• **Description of the task**
The records below need copying. Match each line exactly.

• **Dataset entries**
Crystal record: PdAu3Cu4Sn4 (I4mm)

PdAu3Cu4Sn4 was modelled from PdNiSn (P4/nmm) by replacing Ni by Cu, then replacing 75% of the Pd by Au in an ordered pattern.

Structure relaxed by r2SCAN in the program VASP. Relaxed separately: PBEsol (GPAW).

Computing times, on virtual CPUs of a shared AMD EPYC server
Method | k-points | One run
r2SCAN (VASP) | 6×6×6 | not given
PBEsol (GPAW) | 6×6×6 | 2.9 min on 8 CPUs
OFR2 (VASP) | 6×6×6 | not given
PBEsol+DMFT (w2dynamics) | 6×6×6 | not given
One run is the wall time to compute the 12-atom cell from scratch, at fixed geometry with those k-points, plus any analysis of its bands, orbitals and charges, which differs between methods. DMFT's k-points and times are for primitive cells, which can have fewer atoms, and one run covers its bands and all the iterations of its loop.

In a related crystal, the density of states within 0.4 eV of E_F still moved on a denser k-mesh. Optical values are for the mean permittivity over polarisations, from direct transitions, broadened by 0.1 eV or more, and lack excitons, local fields and phonons. They have a k-mesh of their own (8×8×8), which can leave them a few per cent off. Free electrons have Gaussian fillings of 0.2 eV here, and an assumed damping of 0.1 eV. In tests on known metals, the reflectance of orange or red light was typically 5 points off, but up to 30 in coloured ones such as copper and gold. In tests on known crystals, the index and extinction at 193 nm were typically 0.1 off, and at times 0.6. The density of states is a broadened average over interpolated bands, and can be 20% or more from the value at the Fermi level itself.

data_PdAu3Cu4Sn4
_symmetry_space_group_name_H-M 'I4mm'
_symmetry_Int_Tables_number 107
_cell_length_a 5.72
_cell_length_b 5.72
_cell_length_c 13.04
_cell_angle_alpha 90
_cell_angle_beta 90
_cell_angle_gamma 90
loop_
_atom_site_label
_atom_site_fract_x
_atom_site_fract_y
_atom_site_fract_z
Cu1 0.2392 0.2392 0.249
Au1 0 0.5 0.3847
Au2 0 0 0.6219
Pd1 0 0 0.1083
Sn1 0 0.5 0.0986
Sn2 0 0 0.4065
Sn3 0 0 0.9006

Property | r2SCAN | PBEsol
Formation energy (eV/atom) | −0.101 | −0.162
Volume per atom (Å³) | 17.78 | 17.47
Reflectance at 589 nm (%) | 72.2 | 73.5
Refractive index at 589 nm | 1.92 | 1.89
Extinction coefficient at 193 nm | 1.81 | 1.84
Density of states within 0.4 eV of E_F (states/eV per atom) | 0.32 | 0.33

It has no band gap in r2SCAN. Dynamical mean-field theory (PBEsol+DMFT in w2dynamics; U = 5.1 eV and J = 0.7 eV on Pd d) describes the paramagnet at 600 K. Such results depend on U and J. The paramagnet is a Fermi liquid. It has a mass enhancement of 1.0 and no large unscreened d moment.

• **Expected answer**
Crystal record: PdAu3Cu4Sn4 (I4mm)

PdAu3Cu4Sn4 was modelled from PdNiSn (P4/nmm) by replacing Ni by Cu, then replacing 75% of the Pd by Au in an ordered pattern.

Structure relaxed by r2SCAN in the program VASP. Relaxed separately: PBEsol (GPAW).

Computing times, on virtual CPUs of a shared AMD EPYC server
Method | k-points | One run
r2SCAN (VASP) | 6×6×6 | not given
PBEsol (GPAW) | 6×6×6 | 2.9 min on 8 CPUs
OFR2 (VASP) | 6×6×6 | not given
PBEsol+DMFT (w2dynamics) | 6×6×6 | not given
One run is the wall time to compute the 12-atom cell from scratch, at fixed geometry with those k-points, plus any analysis of its bands, orbitals and charges, which differs between methods. DMFT's k-points and times are for primitive cells, which can have fewer atoms, and one run covers its bands and all the iterations of its loop.

In a related crystal, the density of states within 0.4 eV of E_F still moved on a denser k-mesh. Optical values are for the mean permittivity over polarisations, from direct transitions, broadened by 0.1 eV or more, and lack excitons, local fields and phonons. They have a k-mesh of their own (8×8×8), which can leave them a few per cent off. Free electrons have Gaussian fillings of 0.2 eV here, and an assumed damping of 0.1 eV. In tests on known metals, the reflectance of orange or red light was typically 5 points off, but up to 30 in coloured ones such as copper and gold. In tests on known crystals, the index and extinction at 193 nm were typically 0.1 off, and at times 0.6. The density of states is a broadened average over interpolated bands, and can be 20% or more from the value at the Fermi level itself.

data_PdAu3Cu4Sn4
_symmetry_space_group_name_H-M 'I4mm'
_symmetry_Int_Tables_number 107
_cell_length_a 5.72
_cell_length_b 5.72
_cell_length_c 13.04
_cell_angle_alpha 90
_cell_angle_beta 90
_cell_angle_gamma 90
loop_
_atom_site_label
_atom_site_fract_x
_atom_site_fract_y
_atom_site_fract_z
Cu1 0.2392 0.2392 0.249
Au1 0 0.5 0.3847
Au2 0 0 0.6219
Pd1 0 0 0.1083
Sn1 0 0.5 0.0986
Sn2 0 0 0.4065
Sn3 0 0 0.9006

Property | r2SCAN | PBEsol
Formation energy (eV/atom) | −0.101 | −0.162
Volume per atom (Å³) | 17.78 | 17.47
Reflectance at 589 nm (%) | 72.2 | 73.5
Refractive index at 589 nm | 1.92 | 1.89
Extinction coefficient at 193 nm | 1.81 | 1.84
Density of states within 0.4 eV of E_F (states/eV per atom) | 0.32 | 0.33

It has no band gap in r2SCAN. Dynamical mean-field theory (PBEsol+DMFT in w2dynamics; U = 5.1 eV and J = 0.7 eV on Pd d) describes the paramagnet at 600 K. Such results depend on U and J. The paramagnet is a Fermi liquid. It has a mass enhancement of 1.0 and no large unscreened d moment.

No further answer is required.